What passes for my purse is a brown jute messenger bag with a shoulder strap and a velcro flap. I can't dirty it, and I can't destroy it. For me that's perfect. It was made by a woman in India trying to keep herself out of the sex trade.

Attached by a purple carabiner are my keys, keys that open my apartment, the dark, dingy community laundry room, a filing cabinet that contains nothing of value, a Kryptonite bike lock, a wheel-less 60-pound black banner case named Bertha, and the office floor directly above the campaign headquarters of Senator John "Maverick" McCain.

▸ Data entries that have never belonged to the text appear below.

Relaxed structures: amorphous SiO2/HfO2 with an oxide layer of 75% Ag and 25% Ac

Each slab has the added oxide between SiO2 below and HfO2 above. Learned potentials melted, quenched and relaxed it. DFT then relaxed only its middle, for up to 12 steps.

A slab (Ac2Ag6Hf24O102Si24), relaxed in r2SCAN:
158
Lattice="10.5 0 0 0 10.5 0 0 0 29" pbc="T T F"
O 2.196 9.582 5.382
O 3.457 1.497 5.522
O 4.907 9.695 5.541
O 2.229 6.995 5.667
O 3.56 4.339 5.765
O 10.252 8.343 5.898
Si 3.481 10.419 5.953
Si 1.383 8.343 6.101
O 7.583 8.795 6.152
Si 2.72 5.62 6.431
Si 3.714 2.834 6.451
Si 6.082 9.27 6.617
O 9.355 0.16 6.737
O 10.402 2.577 6.662
O 1.267 4.969 6.752
Si 9.071 9.065 6.808
O 5.261 2.635 6.972
O 6.335 0.138 7.433
Si 0.986 3.529 7.426
Si 9.438 1.567 7.518
O 2.467 2.821 7.548
O 5.471 8.047 7.481
O 3.37 10.364 7.593
O 7.912 2.169 7.671
O 3.667 6.087 7.678
O 1.453 8.596 7.707
Si 6.341 1.71 7.788
O 9.073 8.654 8.397
Si 4.519 7.212 8.49
Si 2.511 9.425 8.611
O 0.241 3.894 8.799
O 10.253 1.353 8.912
O 9.43 6.233 9.138
O 3.45 8.221 9.201
O 6.012 1.684 9.336
Si 8.903 7.693 9.699
O 5.119 6.46 9.835
O 1.757 10.223 9.755
Si 10.079 4.943 9.891
O 7.264 7.75 9.876
Si 0.593 0.78 10.126
Ag 2.987 5.854 10.567
O 1.346 2.061 10.791
Si 6.351 2.011 10.863
O 6.404 3.631 10.885
O 8.935 4.287 10.85
O 0.834 5.351 10.935
Si 6.241 7.099 10.914
O 9.541 7.979 11.109
O 10.054 0.135 11.157
O 7.788 1.448 11.438
O 5.028 1.379 11.544
Si 7.548 4.405 11.753
O 6.999 5.973 11.802
O 5.509 8.176 11.881
Si 9.099 0.868 12.261
Si 1.333 2.263 12.388
Si 0.841 5.286 12.634
O 1.585 3.804 12.839
O 10.293 1.926 12.876
Si 4.3 1.324 12.983
O 2.616 1.414 12.956
O 7.528 3.697 13.174
O 9.935 5.701 13.169
O 2.076 6.239 13.178
Si 5.165 8.72 13.413
O 8.679 10.412 13.441
Ac 9.108 7.992 13.503
O 4.684 10.306 13.508
O 4.802 2.566 13.832
O 3.835 7.93 13.889
O 1.169 8.571 14.194
Si 2.33 7.465 14.292
O 6.453 8.459 14.332
Hf 6.851 3.384 15.069
Ac 3.244 4.014 15.187
Ag 1.621 10.446 15.192
Ag 10.329 2.327 15.253
O 0.726 4.635 15.389
O 5.542 4.773 15.382
O 8.538 4.35 15.491
Ag 7.295 10.289 15.525
Si 9.808 5.257 15.84
O 2.469 6.805 15.786
O 9.333 6.861 15.778
Ag 4.471 0.044 16.07
O 2.172 1.807 16.141
O 8.238 1.76 16.052
Ag 6.035 6.878 16.121
O 5.507 2.075 16.193
O 9.829 5.294 17.507
O 7.684 8.877 17.468
O 3.352 9.126 17.461
O 3.562 3.665 17.723
Hf 2.318 7.405 17.713
O 7.178 3.599 17.782
Hf 8.68 2.128 17.941
Hf 8.882 7.209 17.883
O 0.315 8.216 17.858
O 0.148 2.841 18.014
Hf 2.067 2.136 18.097
Hf 5.431 2.503 18.07
O 7.056 6.371 18.143
O 4 6.528 18.406
O 6.831 1.171 18.692
O 9.257 0.391 18.773
O 3.978 1.274 18.788
O 1.651 5.825 18.923
O 1.635 0.434 18.99
Hf 7.315 9.784 19.158
Hf 0.079 4.581 19.27
Hf 3.494 4.915 19.339
Hf 0.196 9.59 19.314
Hf 3.617 9.877 19.289
Hf 7.351 4.884 19.353
O 5.398 3.909 19.728
O 9.09 5.973 19.663
O 5.447 9.077 19.713
O 1.939 3.446 19.823
O 8.836 3.378 19.79
O 2.062 8.553 19.799
O 8.897 8.571 19.801
O 0.177 9.904 21.443
O 3.674 9.903 21.443
O 7.176 9.904 21.445
O 0.177 4.656 21.461
O 3.676 4.655 21.462
O 7.179 4.657 21.461
O 0.177 7.378 21.644
O 3.679 7.378 21.646
O 7.178 7.378 21.645
O 0.179 2.133 21.652
O 3.681 2.131 21.651
O 7.18 2.133 21.653
Hf 1.93 3.247 21.947
Hf 5.429 3.247 21.948
Hf 8.929 3.249 21.947
Hf 1.928 8.495 21.928
Hf 5.429 8.495 21.927
Hf 8.929 8.494 21.928
Hf 0.179 0.658 23.031
Hf 3.679 0.657 23.03
Hf 7.18 0.658 23.032
Hf 0.178 5.914 23.041
Hf 3.678 5.915 23.041
Hf 7.178 5.915 23.042
O 1.926 4.623 23.416
O 5.428 4.623 23.416
O 8.927 4.623 23.417
O 1.929 9.87 23.396
O 5.427 9.869 23.394
O 8.931 9.867 23.395
O 1.93 1.808 23.467
O 5.431 1.807 23.47
O 8.929 1.807 23.469
O 1.927 7.064 23.461
O 5.428 7.065 23.463
O 8.928 7.064 23.463

A slab (Ac2Ag6Hf24O102Si24), relaxed in r2SCAN:
158
Lattice="10.5 0 0 0 10.5 0 0 0 29" pbc="T T F"
O 2.8 1.732 5.224
O 3.78 4.45 5.317
O 2.109 9.531 5.457
O 5.702 6.305 5.572
O 2.849 6.98 5.649
Si 3.501 2.99 6.006
Si 4.111 5.93 5.968
O 8.087 7.658 6.043
Si 2.239 0.499 6.155
Si 1.842 8.138 6.298
O 8.111 5.045 6.445
Si 7.133 6.383 6.444
O 0.204 7.961 6.355
O 4.866 2.257 6.497
O 0.777 1.049 6.582
O 9.102 10.183 6.56
Si 9.228 8.556 6.812
O 8.94 2.442 6.87
Si 9.775 1.052 7.169
O 2.535 3.349 7.271
O 3.264 0.193 7.436
Si 8.142 3.76 7.47
O 4.159 5.885 7.592
O 6.579 3.515 7.748
O 2.259 8.384 7.867
Si 5.511 2.351 7.971
O 6.653 6.576 7.987
O 4.837 8.443 8.001
Si 3.508 9.333 8.33
Si 5.133 6.892 8.435
O 8.918 8.432 8.403
O 6.283 1.079 8.617
O 9.939 0.973 8.789
Si 2.794 3.078 8.84
O 4.367 2.756 9.04
O 8.663 4.085 8.981
O 1.889 1.791 9.196
Si 0.672 0.978 9.877
O 2.46 4.288 9.864
Si 8.402 8.754 9.916
O 3.663 9.74 9.852
Ag 1.806 6.494 9.96
O 4.724 6.605 9.965
Si 6.84 0.934 10.141
O 0.902 9.893 10.09
O 6.445 4.689 10.181
O 7.987 10.304 10.152
Si 7.844 3.892 10.4
O 7.026 8.025 10.438
O 7.498 2.317 10.598
O 9.581 8.261 10.902
Si 5.397 5.545 11.002
O 5.566 0.597 11.097
Si 0.514 8.912 11.34
Si 4.283 10.13 11.286
O 0.648 1.533 11.411
Si 2.824 4.182 11.528
O 1.711 7.901 11.588
O 4.358 4.625 11.738
O 8.425 4.437 11.774
O 2.925 2.627 11.859
Si 6.355 7.993 11.933
O 4.909 8.787 12.014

Inside: five bungee cords, assorted lengths and colors; a dark blue DC Urban League T-shirt, size XL, obtained during my stint on the IJM softball team; two pink and grey women's kayaking shoes, size 8; 1 pair of grey running shorts that say "HOOS" across the seat; a Christian historical romance of questionable literary merit; a James Joyce novel of impenetrable literary merit; an LG flip phone with many cool features that I lack the mental capacity to use, most recent text message a request for Raquel to ask Josh if he knows any solid, Christian, Spanish-speaking attorneys with criminal litigation experience; eight $1 bills, decidedly wrinkled and dirty, obtained as change on my last visit to the Columbia Pike Farmers' Market; a Swiss army knife; a class syllabus for Literature of Science, scrawled with illustrations of flowers, butterflies, and shooting stars, plus the words "anthocyanin," "epilepsy," and "boring," and the epigram, "Dare to be wrong;" class notes for Literature of Science, written on the back of a diagram of the Nicollet Ballroom at the Hyatt Regency Minneapolis; receipts for food purchased at airports in Washington, DC and Minneapolis-St.Paul; a bank card; a credit card that gets me free outdoor adventure gear; a credit card that gets me free flights to California; a card that gets me into my gym; two cards that get me grocery discounts; a work ID that shows me with black, short hair; a passport with me sporting long, blonde hair, and stamps from Nicaragua, Frankfurt, Athens, Florence, Corfu, and the seaside city of Sarande, Albania; a compact mirror; a journal; a pencil case containing nothing that writes; a calculator; a ticket stub for Indiana Jones and the Kingdom of the Crystal Skull; an address book featuring a hair salon, a dentist, a college friend in Durham, and my sister and brother-in-law, addresses that I want to know but can't seem to memorize.